Kinburn seeking Helping Hands for Clem

By Jake Davies - West Carleton Online

KINBURN – It was a fire that shocked and saddened the community.

Thankfully, there was no loss of life but there was still a profound loss to be sure, and that was hundreds of years of local history lost, stored in Clem Smith’s Kinburn area barn which burned to the ground Oct. 28 after a devastating fire.

Firefighter battle a raging barn fire.
Ottawa firefighters had a major fight on their hands when Clem Smith’s barn filled with antiques and vehicles was destroyed by fire Oct. 28. Courtesy Tracey Jardine

Smith, a life-long horseman and former Arnprior funeral home owner, had a unique and rare collection of antiques including roughly 29 homemade and antique sleighs and buggies (including a horse-drawn hearse built in 1850), some dating back more than 170 years, in the barn at the time of the fire.

In the summer of 2023, Smith opened his collection to the community in a fundraising event for the Fitzroy Township Historical Society and you can read about that event here.

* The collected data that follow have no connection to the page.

{"formula": "MnFe3", "sg": "Imm2", "xc": "r2SCAN meta-GGA", "CIE L*": 78, "CIELAB a* (+ red, − green)": -1, "b*": 1, "CIELAB chroma C*": 1}
{"formula": "YSnSe", "sg": "I4/mmm", "xc": "r2SCAN+rVV10", "Fermi-level DOS projected onto Y 4d orbitals (per eV per Y atom)": 0.49, "Fermi-level DOS projected onto Sn 5s orbitals (per eV per Sn atom)": 0.041, "Fermi-level DOS projected onto Sn 5p orbitals (per eV per Sn atom)": 0.48, "Fermi-level DOS projected onto Se 4p orbitals (per eV per Se atom)": 0.089}
{"formula": "LuAP", "sg": "Imma", "xc": "r2SCAN shifted to the HSE06 gap", "photon energy at which the direct absorption coefficient reaches 1 μm⁻¹ [eV]": 6.83, "theoretical offset of the absorption onset above the band gap [eV]": 0.54, "photon energy at which the direct absorption coefficient reaches 10 μm⁻¹ [eV]": 7.61, "direct contribution to the absorption coefficient at 589 nm [per μm]": 0.00, "ideal solar conversion efficiency of a 0.5 micron thick PV cell without phonon-assisted absorption [%]": 0.0}
{"formula": "BaCrSbO6", "sg": "P312", "xc": "r2SCAN+U", "absolute value of the spin moment μS at the Cr site (SOC included) [μ_B]": 1.02}
{"formula": "Eu2NbVO6", "sg": "P21/c", "case": "151Eu Mössbauer spectrum", "xc": "r2SCAN meta-GGA", "δ(Eu) relative to EuF3 [mm/s]": -9.2, "quadrupole coupling eQV_zz at the Eu site [mm/s]": -11.48, "EFG tensor eigenvalue Vzz for Eu [×10²¹ V/m²]": -9.14, "asymmetry parameter η of the Eu EFG tensor": 0.33}
{"formula": "Sc4GaS3", "sg": "I4/mmm", "xc": "r2SCAN meta-GGA", "Fermi-level DOS projected onto Sc 3d orbitals (per eV per Sc atom)": 0.39, "Fermi-level DOS projected onto Ga 4s orbitals (per eV per Ga atom)": 0.002, "Fermi-level DOS projected onto Ga 4p orbitals (per eV per Ga atom)": 0.17, "Fermi-level DOS projected onto S 3p orbitals (per eV per S atom)": 0.040}
{"formula": "BiCrO4F", "sg": "C2/m", "xc": "r2SCAN meta-GGA", "electron DOS effective mass [m0]": 3.1, "NC (300 K) [cm⁻³]": 1.4e+20, "energy difference between the first and second conduction bands [eV]": 0.38, "valence-band hole effective mass [m0]": 2.6, "mdh* [m0]": 4.6, "effective density of states for holes at T = 300 K [cm⁻³]": 2.5e+20}
{"formula": "Ba2MnSi2O7Cl", "sg": "P4bm", "xc": "HSE06 hybrid DFT", "theoretical electronic band gap [eV]": 4.11}
{"formula": "copper fluoroborate", "sg": "C2/m", "xc": "r2SCAN+U+rVV10", "average QTAIM atomic volume of Cu [Å3]": 9.6, "average QTAIM atomic volume of B [Å3]": 1.0, "average QTAIM atomic volume of F [Å3]": 13.7}
{"formula": "BaPbBr2F2", "sg": "P4mm", "xc": "r2SCAN+SOC", "valence-band spin-splitting energy [meV]": 130, "SOC-induced conduction-band spin splitting [meV]": 18, "CB spin-splitting coefficient α [eV Å]": 0.31}
{"formula": "LaNi4B", "sg": "P6/mmm", "xc": "r2SCAN meta-GGA", "optical dielectric constant (real part, 633 nm)": -1.8, "dielectric loss factor ε″ at 633 nm wavelength": 28}
{"formula": "La2ScHfPt2", "sg": "Ibam", "xc": "r2SCAN meta-GGA", "unscreened intraband plasma energy [eV]": 3.64, "lowest of the three principal unscreened plasma energies [eV]": 3.24, "energy of the lowest plasmon mode [eV]": 12.16, "LSPR quality factor −ε′/ε″ (λ = 633 nm)": 0.05, "opaque-surface solar absorptance α_sol [%]": 46, "visible transmittance T_vis at a film thickness of 10 nm [%]": 26}
{"formula": "MgPd3Au2", "sg": "P-62m", "xc": "r2SCAN meta-GGA", "N(EF) including spin-orbit coupling [per eV per atom]": 0.37}
{"formula": "Mn3FeIr12", "sg": "P4/mmm", "xc": "r2SCAN meta-GGA", "absolute value of the spin moment μS at the Mn site (SOC included) [μ_B]": 3.42, "absolute value of the spin moment μS at the Fe site (SOC included) [μ_B]": 3.17, "total spin magnetic moment with spin-orbit coupling [μB per formula unit]": 0.67}
{"formula": "Na3Ca2EuBiSb2", "sg": "Amm2", "xc": "r2SCAN+rVV10", "conduction-band effective mass [m0]": 0.25}
{"formula": "FrZnGaF6", "sg": "Imma", "xc": "r2SCAN meta-GGA", "average Fr Bader charge [e]": 0.96, "average Zn Bader charge [e]": 1.54, "average Ga Bader charge [e]": 2.21, "average F Bader charge [e]": -0.78}
{"formula": "Yb3Pt4", "sg": "R-3", "xc": "r2SCAN meta-GGA", "ρλ along the worst axis [×10⁻¹⁶ Ω m²]": 35.7}
{"formula": "Cr3BO6", "sg": "Pnma", "xc": "r2SCAN+U", "conduction-band effective mass [m0]": 23.00}
{"formula": "selenium(IV) oxide", "sg": "P4_12_12", "xc": "HSE06 hybrid DFT", "theoretical electronic band gap [eV]": 3.72}
{"formula": "In3Te", "sg": "Imm2", "xc": "r2SCAN+rVV10", "electronic density of states at the Fermi level N(EF) [per eV per atom]": 0.31}
{"formula": "CaCu3V4O12", "sg": "R-3", "xc": "r2SCAN+U", "elastic stiffness C11 [GPa]": 374, "elastic stiffness C12 [GPa]": 143, "elastic stiffness C13 [GPa]": 153, "elastic stiffness C33 [GPa]": 388, "elastic stiffness C44 [GPa]": 130, "elastic stiffness C14 [GPa]": -17.7}
{"formula": "ZrIr3", "sg": "P6_3/mmc", "xc": "r2SCAN meta-GGA", "mean atomic volume [Å³ per atom]": 15.6, "measured": "ZrIr3 (Pm-3m): volume = 15.33 Å³/atom (diffraction)"}
{"formula": "Nb6RuZn", "sg": "Pm-3", "xc": "r2SCAN meta-GGA", "formation energy per atom [eV atom⁻¹]": -0.17}
{"formula": "LiSr3AuO6", "sg": "R-3c", "xc": "r2SCAN meta-GGA", "modulus of the strontium nuclear quadrupole coupling e²Qq/h [MHz]": 34.6, "Sr NQR frequency ν_NQR (highest line) [MHz]": 5.57, "EFG tensor eigenvalue Vzz for O [×10²¹ V/m²]": 15.8, "asymmetry parameter η of the O EFG tensor": 0.06, "modulus of the oxygen nuclear quadrupole coupling e²Qq/h [MHz]": 9.75, "O NQR frequency ν_NQR (highest line) [MHz]": 2.92}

PET-OMat-S (machine-learned potential) predicts that Zn2Ge2SbP3 (C2) has a shear modulus (VRH average) of 40.41 GPa, an aggregate Young's modulus Y (VRH) of 99.81 GPa, a highest zone-center phonon frequency of the computed cell of 353.6 1/cm, an excess enthalpy over a mechanical mixture of I-42d ZnGeP2 and I-42d ZnGeSb2 of 37.63 meV atom⁻¹, a ν (Hill average) of 0.235 and a polycrystalline longitudinal sound velocity of 5.077 km s⁻¹. Stillinger-Weber (force field) predicts that Cd3Hg2S4Te (Imm2) has a shear modulus (VRH average) of 28.27 GPa, an aggregate Young's modulus Y (VRH) of 73.08 GPa, a ν (Hill average) of 0.292, a polycrystalline longitudinal sound velocity of 3.934 km s⁻¹, a speed of sound (shear waves, polycrystal) of 2.131 km s⁻¹ and a θD from elastic constants of 237.4 K. MACE-MPA-0+D3(BJ) (machine-learned potential) gives LuO2 (C2/m) a shear modulus (VRH average) of 70.87 GPa, an aggregate Young's modulus Y (VRH) of 187.6 GPa, a ν (Hill average) of 0.324, a polycrystalline longitudinal sound velocity of 5.337 km s⁻¹, a speed of sound (shear waves, polycrystal) of 2.725 km s⁻¹ and a θD from elastic constants of 397.0 K. MACE-MPA-0 (machine-learned potential) predicts that Ca8Pd3Au3Zn2 (Fmm2) has a shear modulus (VRH average) of 20.02 GPa, an aggregate Young's modulus Y (VRH) of 51.85 GPa, a highest zone-center phonon frequency of the computed cell of 171.8 1/cm, an excess enthalpy over a mechanical mixture of Pmm2 Ca4Au3Zn and Pmm2 Ca4Pd3Zn of -5.796 meV atom⁻¹, a ν (Hill average) of 0.295 and a polycrystalline longitudinal sound velocity of 3.512 km s⁻¹. PET-OMAD-S (machine-learned potential) predicts that CuPt7Au (Imm2) has a shear modulus (VRH average) of 56.03 GPa, an aggregate Young's modulus Y (VRH) of 156.1 GPa, a highest zone-center phonon frequency of the computed cell of 185.0 1/cm, an excess enthalpy over a mechanical mixture of Immm Pt8Au and Immm Cu8Au of -37.94 meV atom⁻¹, a ν (Hill average) of 0.393 and a polycrystalline longitudinal sound velocity of 3.961 km s⁻¹. GGA-PBEsol gives Ba2Zr3O8 (C2/m) a shear modulus (VRH average) of 40.89 GPa, an aggregate Young's modulus Y (VRH) of 109.0 GPa, a ν (Hill average) of 0.333, a polycrystalline longitudinal sound velocity of 5.552 km s⁻¹ and a speed of sound (shear waves, polycrystal) of 2.777 km s⁻¹. EAM (force field) gives Ti3MoAlCo (Amm2) a shear modulus (VRH average) of 33.22 GPa, an aggregate Young's modulus Y (VRH) of 90.92 GPa, a highest zone-center phonon frequency of the computed cell of 303.1 1/cm, an excess enthalpy over a mechanical mixture of Cmmm Ti3MoAl2 and Cmmm Ti3MoCo2 of 11.07 meV atom⁻¹, a ν (Hill average) of 0.369 and a polycrystalline longitudinal sound velocity of 5.364 km s⁻¹. PET-MAD-S 1.6 (machine-learned potential) gives SrPdRuGe2 (I-4m2) a shear modulus (VRH average) of 47.82 GPa, an aggregate Young's modulus Y (VRH) of 118.4 GPa, an elastic stiffness coefficient c11 of 157.6 GPa, an elastic stiffness coefficient c12 of 52.79 GPa, an elastic stiffness coefficient c13 of 52.82 GPa and an elastic stiffness coefficient c33 of 81.44 GPa. PET-OMAD-S (machine-learned potential) predicts that IrRh2Pt (P4/mmm) has a shear modulus (VRH average) of 166.6 GPa, an aggregate Young's modulus Y (VRH) of 423.4 GPa, an elastic stiffness coefficient c11 of 570.0 GPa, an elastic stiffness coefficient c12 of 153.6 GPa, an elastic stiffness coefficient c13 of 214.8 GPa and an elastic stiffness coefficient c33 of 470.9 GPa. PET-MAD-S 1.6+D3(BJ) (machine-learned potential) gives Sb6S2Te7 (C2/m) a shear modulus (VRH average) of 16.57 GPa, an aggregate Young's modulus Y (VRH) of 41.37 GPa, a ν (Hill average) of 0.248, a polycrystalline longitudinal sound velocity of 2.867 km s⁻¹, a speed of sound (shear waves, polycrystal) of 1.659 km s⁻¹ and a θD from elastic constants of 174.5 K. MACE-MPA-0 (machine-learned potential) predicts that Mn3CrGa2 (Amm2) has a shear modulus (VRH average) of 82.84 GPa, an aggregate Young's modulus Y (VRH) of 202.2 GPa, a highest zone-center phonon frequency of the computed cell of 256.5 1/cm, an excess enthalpy over a mechanical mixture of I4/mmm Mn2Ga and I4/mmm Cr2Ga of -8.804 meV atom⁻¹, a ν (Hill average) of 0.220 and a polycrystalline longitudinal sound velocity of 5.399 km s⁻¹. GGA-PBEsol predicts that Na2Li2NpO5 (Cm) has a shear modulus (VRH average) of 35.38 GPa, an aggregate Young's modulus Y (VRH) of 89.20 GPa, a highest zone-center phonon frequency of the computed cell of 679.1 1/cm, a maximum atom-resolved spin moment of 0.904 Bohr magnetons, an excess enthalpy over a mechanical mixture of I4/m Na4NpO5 and I4/m Li4NpO5 of 26.97 meV atom⁻¹ and a ν (Hill average) of 0.261.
DFT-HSE06 predicts that LiCd2IO6 (R-3) has a calculated energy band gap of 3.4 eV.
r2SCAN+rVV10 gives NpI3 (Cmcm) a stiffness coefficient c11 of 51.6 GPa, a stiffness coefficient c12 of 11.8 GPa, a stiffness coefficient c13 of 18.8 GPa, a stiffness coefficient c22 of 23.7 GPa, a stiffness coefficient c23 of 7.9 GPa and a stiffness coefficient c33 of 54.7 GPa.
r2SCAN+rVV10 predicts that La4IrSe2S (P2/m) has an interband part of Im ε(ω) at a photon energy of 3 eV of 8.5 and an interband part of Im ε(ω) at a photon energy of 5 eV of 7.2.
r2SCAN+rVV10 predicts that Bi₃SiS₆ (Cmc2₁) has a bismuth 6s occupation number per atom of 2.0, an occupied Bi 6s band centre relative to EF of -11.66 eV, a bismuth 6p occupation number per atom of 2.2, a silicon 3p occupation number per atom of 2.2, a sulfur 3p occupation number per atom of 4.6 and an occupied S 3p band centre relative to EF of -4.24 eV.
r2SCAN+rVV10 predicts that Cs₂Ag₂ZrTe₄ (C222) has a magnitude of CQ(Zr) of 0.346 MHz, a highest-frequency Zr NQR line of 0.095 MHz, a Vzz(Te) of 15.6 ×10²¹ V/m² and a tellurium electric field gradient (EFG) asymmetry parameter of 0.74.
DFT-r2SCAN predicts that Sr₂CuAsN (P2₁/m) has a plasma frequency of 1.82 eV, an rms electron group velocity at EF of 2.60 ×10⁵ m/s, a ρλ of 40.5 ×10⁻¹⁶ Ω m², a minimum unscreened plasma frequency of 0.52 eV, a maximum plasma energy ħω_p of 2.90 eV and a ρλ product along the best axis of 16.2 ×10⁻¹⁶ Ω m².
DFT-r2SCAN gives MnPd₆Bi (P4/mmm) a shear modulus of elasticity of 45.3 GPa, a Young's modulus E of 124 GPa, a Poisson ratio (ν) of 0.36, a density ρ of 11.7 g/cm³, a bulk modulus of 152 GPa and a universal anisotropy of 0.85.
r2SCAN+rVV10 gives Cu2GeTe2Se (Imm2) a copper 3d occupation number per atom of 9.8, an occupied Cu 3d band centre relative to EF of -2.60 eV, a germanium 4s occupation number per atom of 1.5, an occupied Ge 4s band centre relative to EF of -9.18 eV, a germanium 4p occupation number per atom of 2.3 and a tellurium 5s occupation number per atom of 1.8.
DFT-r2SCAN predicts that CaYZnIn (P4mm) has a shear modulus of elasticity of 30.8 GPa, a Young's modulus E of 76.2 GPa, a Poisson ratio (ν) of 0.24, a density ρ of 5.06 g/cm³, a bulk modulus of 48.4 GPa and a universal anisotropy of 1.0.
r2SCAN+rVV10 predicts that Ba3AlO (Pm-3m) has a reflectance at 450 nm of 37 %, a reflectance at 550 nm of 39 %, a reflectance at 633 nm of 39 % and a reflectance at 650 nm of 39 %.
DFT-r2SCAN gives La₂IrSn₄ (Amm2) a lanthanum 5d occupation number per atom of 2.2, an occupied La 5d band centre relative to EF of -2.11 eV, a lanthanum 4f occupation number per atom of 0.2, an occupied La 4f band centre relative to EF of -1.38 eV, an iridium 5d occupation number per atom of 8.2 and an occupied Ir 5d band centre relative to EF of -2.70 eV.
DFT-r2SCAN predicts that Ba₅Ru₂O₁₀ (P6₃/mmc) has a highest spin moment in any atom-centred sphere of 1.44 μB and an energy of the lowest competing magnetic order relative to the lowest altermagnetic order of -8.0 meV per magnetic atom.
DFT-r2SCAN predicts that Ca₃Au₂Zn (Pnma) has a N(EF) including spin-orbit coupling of 0.58 per eV per atom.
r2SCAN+U gives ScZrMoO₆ (P4₂nm) a magnitude of CQ(Zr) of 39.0 MHz, a highest-frequency Zr NQR line of 11.3 MHz, a Vzz(Mo) of 6.19 ×10²¹ V/m², a molybdenum electric field gradient (EFG) asymmetry parameter of 0.58, a magnitude of CQ(Mo) of 3.29 MHz and a highest-frequency Mo NQR line of 0.933 MHz.
DFT-r2SCAN predicts that Pd₆SnTe₂ (I4mm) has a Bader volume averaged over Pd sites of 17.0 Å3, a Bader volume averaged over Sn sites of 15.7 Å3 and a Bader volume averaged over Te sites of 26.6 Å3.
DFT-r2SCAN predicts that LaPtSn₂ (Cmcm) has a Bader volume averaged over La sites of 23.5 Å3, a Bader volume averaged over Pt sites of 26.1 Å3 and a Bader volume averaged over Sn sites of 24.9 Å3.
DFT-r2SCAN gives Sr₃Cu₂Al₇ (R3̄m) an unscreened Drude plasma energy of 4.53 eV, a lowest principal unscreened plasma frequency of 3.96 eV, a ħω of the lowest plasmon of 12.92 eV, a plasmonic figure of merit −ε′/ε″ at 633 nm of 0.32, a solar absorptivity of the opaque material of 35 % and a daylight transmittance of a 10 nm film of 23 %.
r2SCAN+rVV10 shifted to the HSE06 gap gives C₈H₂₀Cl₄MoO₂ (P2₁/c) a calculated optical absorption onset relative to Eg of 0.02 eV, an energy at which direct absorption first reaches 10 per micrometre of 3.96 eV, a direct optical absorption coefficient α at λ = 589 nm of 0.00 per μm and a photovoltaic efficiency limit of a 0.5 μm film from direct optical transitions of 6.3 %.
DFT-r2SCAN predicts that FrSi(P₂O₇)F (P2₁) has a silicon 3p occupation number per atom of 0.9, a silicon 3p band centre (filled states only, valence band top at zero) of -6.89 eV, a phosphorus 3p occupation number per atom of 1.1, a phosphorus 3p band centre (filled states only, valence band top at zero) of -5.82 eV, an oxygen 2p occupation number per atom of 5.1 and an oxygen 2p band centre (filled states only, valence band top at zero) of -3.23 eV.
r2SCAN+rVV10 predicts that C₁₃H₁₂N₄O₂ (P1̄) has an atomic volume of 9 Å³/atom.
DFT-r2SCAN gives MnPt₄CuGa₂ (P4/mmm) a ρλ along the worst axis of 19.9 ×10⁻¹⁶ Ω m².
r2SCAN+rVV10 gives Ge4TeSe3 (Pmn21) a tellurium 5p band centre (filled states only, valence band top at zero) of -3.26 eV, a selenium 4p occupation number per atom of 4.3 and a selenium 4p band centre (filled states only, valence band top at zero) of -3.47 eV.
r2SCAN+rVV10 gives Sn2SbSe (P4/mmm) a tin 5s occupation number per atom of 1.7, an occupied Sn 5s band centre relative to EF of -6.64 eV, a tin 5p occupation number per atom of 2.1, an antimony 5s occupation number per atom of 1.6, an occupied Sb 5s band centre relative to EF of -9.48 eV and an antimony 5p occupation number per atom of 3.4.
DFT-r2SCAN gives Mg7(HPO4)4(PO4)2 (P-1) a mean Bader charge on magnesium atoms of 1.78 e, a mean Bader charge on hydrogen atoms of 0.66 e, a mean Bader charge on phosphorus atoms of 3.89 e and a mean Bader charge on oxygen atoms of -1.60 e.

DFT results

HfCl4 adsorbed on amorphous Si2N2O with 1.7 NH2, 3.4 OH and 3.4 NH per nm², coverage 0.85 per nm², intact / ωB97M-V//r2SCAN+rVV10 (remark: not checked against measurements; one small patch, and a learned potential made the glass; the surface is metastable, as it has a lower form) / adsorption energy, negative when adsorption is favourable -1.94 eV
AlMe2(OiPr) adsorbed on amorphous Al2O3 with 7.2 OH per nm², adsorbed as the whole molecule, 0.90 per square nanometre / r2SCAN+rVV10 (remark: not checked against measurements; one small patch, and a learned potential made the glass; counts from the monomer, though the vapour can be largely dimers; the surface is metastable, as it has a lower form; a bond of the surface opens) / adsorption energy, negative when adsorption is favourable -2.58 eV
GeCl4 adsorbed on hydroxylated m-ZrO2(-111), 4.5 bridging OH nm⁻², adsorbed as the whole molecule, 0.75 per square nanometre / rev-vdW-DF2//r2SCAN+rVV10 (remark: not checked against measurements; a bond of the surface opens) / adsorption energy, negative when adsorption is favourable -1.60 eV
HfBr4 on clean monoclinic WO3(001), adsorbed as the whole molecule, 0.92 per square nanometre / ωB97M-V//r2SCAN+rVV10 (remark: not checked against measurements) / adsorption energy, negative when adsorption is favourable -1.64 eV
Ir(111) with adsorbed CF3 and no other surface species or termination layer, adsorbed as the whole molecule, 0.98 per square nanometre / rev-vdW-DF2 (remark: the same calculation in r2SCAN+rVV10 missed its lab check) / adsorption energy, negative when adsorption is favourable -2.34 eV
SiCl2 adsorbed on Si-terminated IrSi(011) (axes b < a < c) / rev-vdW-DF2 (remark: this method missed its lab check; some starts fell apart, so it may be short-lived) / surface binding energy of the adsorbate, Eb (negative if bound) -3.03 eV / formation energy E_f with respect to gaseous HCl, SiH4 and H2 -3.23 eV
MgCp2 adsorbed on amorphous InGaZnO4 with 6.9 OH per nm², adsorbed as the whole molecule, 0.86 per square nanometre / ωB97M-V//r2SCAN+rVV10 (remark: not checked against measurements; partly dissociated, with a bond stretched by over 18%; one small patch, and a learned potential made the glass; the surface is metastable, as it has a lower form; a bond of the surface opens) / adsorption energy, negative when adsorption is favourable -2.09 eV
OH/NiAl(110) adsorption system with a bare substrate, adsorbed as the whole molecule, 1.08 per square nanometre / r2SCAN+rVV10 (remark: this method missed its lab check; a lower site may have been missed) / adsorption energy, negative when adsorption is favourable -3.73 eV
CH4(ads) on CoAl(110) with Al/Co termination / rev-vdW-DF2 (remark: this method missed its lab check) / surface binding energy of the adsorbate, Eb (negative if bound) -0.12 eV
AlCl2F(ads) on RhAl(110) with Al/Rh termination / r2SCAN+rVV10//rev-vdW-DF2 (remark: the same calculation in rev-vdW-DF2 missed its lab check; some starts fell apart, so it may be short-lived) / surface binding energy of the adsorbate, Eb (negative if bound) -2.30 eV / ΔEf [Al(s), HCl(g), HF(g), H2(g) reference] -5.65 eV
AlCl3 adsorbed on amorphous HfO2 (F: 6.7 nm⁻²), adsorbed as the whole molecule, 0.84 per square nanometre / RPA@PBEsol//r2SCAN+rVV10 (remark: not checked against measurements; one small patch, and a learned potential made the glass; counts from the monomer, though the vapour can be largely dimers; the surface is metastable, as it has a lower form) / adsorption energy, negative when adsorption is favourable -2.11 eV
OCHNCO adsorbate on Cu(111) / optB88-vdW//rev-vdW-DF2 (remark: the same calculation in rev-vdW-DF2 missed its lab check) / surface binding energy of the adsorbate, Eb (negative if bound) -0.89 eV / E_f (vs. H2O(g), CH4(g), NH3(g), H2(g)) 4.07 eV
AlCl3 adsorbed on amorphous SiO2 with 2.1 OSiMe3 and 2.1 OH per nm², coverage 0.69 per nm², intact / ωB97M-V//r2SCAN+rVV10 (remark: not checked against measurements; distant slab atoms move, so it may depend on the cell's size; one small patch, and a learned potential made the glass; counts from the monomer, though the vapour can be largely dimers; the surface is metastable, as it has a lower form) / adsorption energy, negative when adsorption is favourable -1.81 eV
MgCp2 adsorbed on bare AlN(10-10), adsorbed as the whole molecule, 1.08 per square nanometre / r2SCAN+rVV10 (remark: not checked against measurements; partly dissociated, with a bond stretched by over 18%) / adsorption energy, negative when adsorption is favourable -3.49 eV
HF adsorbed at a hydroxylated β-Ga2O3(010) surface with 5.8 singly coordinated and 5.8 bridging OH per nm², adsorbed as the whole molecule, 0.73 per square nanometre / rev-vdW-DF2//r2SCAN+rVV10 (remark: not checked against measurements; at best metastable, as a reacted form is lower in r2SCAN+rVV10) / adsorption energy, negative when adsorption is favourable -0.78 eV
DMAC (AlMe2Cl) on bare MgO(100), adsorbed as the whole molecule, 0.71 per square nanometre / r2SCAN+rVV10 (remark: not checked against measurements; counts from the monomer, though the vapour can be largely dimers) / adsorption energy, negative when adsorption is favourable -2.30 eV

But everything in the barn is now in a pile of burnt-out rubble behind Smith’s house, and Kinburn’s Jayne Coady is seeking volunteers for this Saturday (Nov. 23) to help clean up the mess.

Calling the event Helping Hands for Clem, Coady is looking for volunteers to gather at his house Saturday morning and help start the clean-up.

Smith, 86, can’t do it on his own.

“I’ve been speaking with family members,” Coady told West Carleton Online this morning (Nov. 18). “We’re going to do a clean-up this weekend. We’ve got some tractors, some chainsaws, Metro Scrap Metal has given us a bin. We’re going to get started at 9 a.m. and we could use some help.”

Coady says she hopes to have more bins on site the day of to help get rid of trash that isn’t scrap metal.

“We need some more volunteers,” Coady said. “With all due respect, we’ll have the gentlemen do the heavy work and the ladies help feed them.”

While everyone is thankful no people or horses were hurt during the fire, Smith is still dealing with the loss of all that family history.

“Down the road we’ll have an event to celebrate Clem,” Coady said.

But job Number 1 is getting his property cleaned up from the wreckage. Coady says the work will be done in two stages, with Saturday being the first stage.

“We want to do it quick and easy and painless for Clem, and get him back up and moving forward,” Coady said.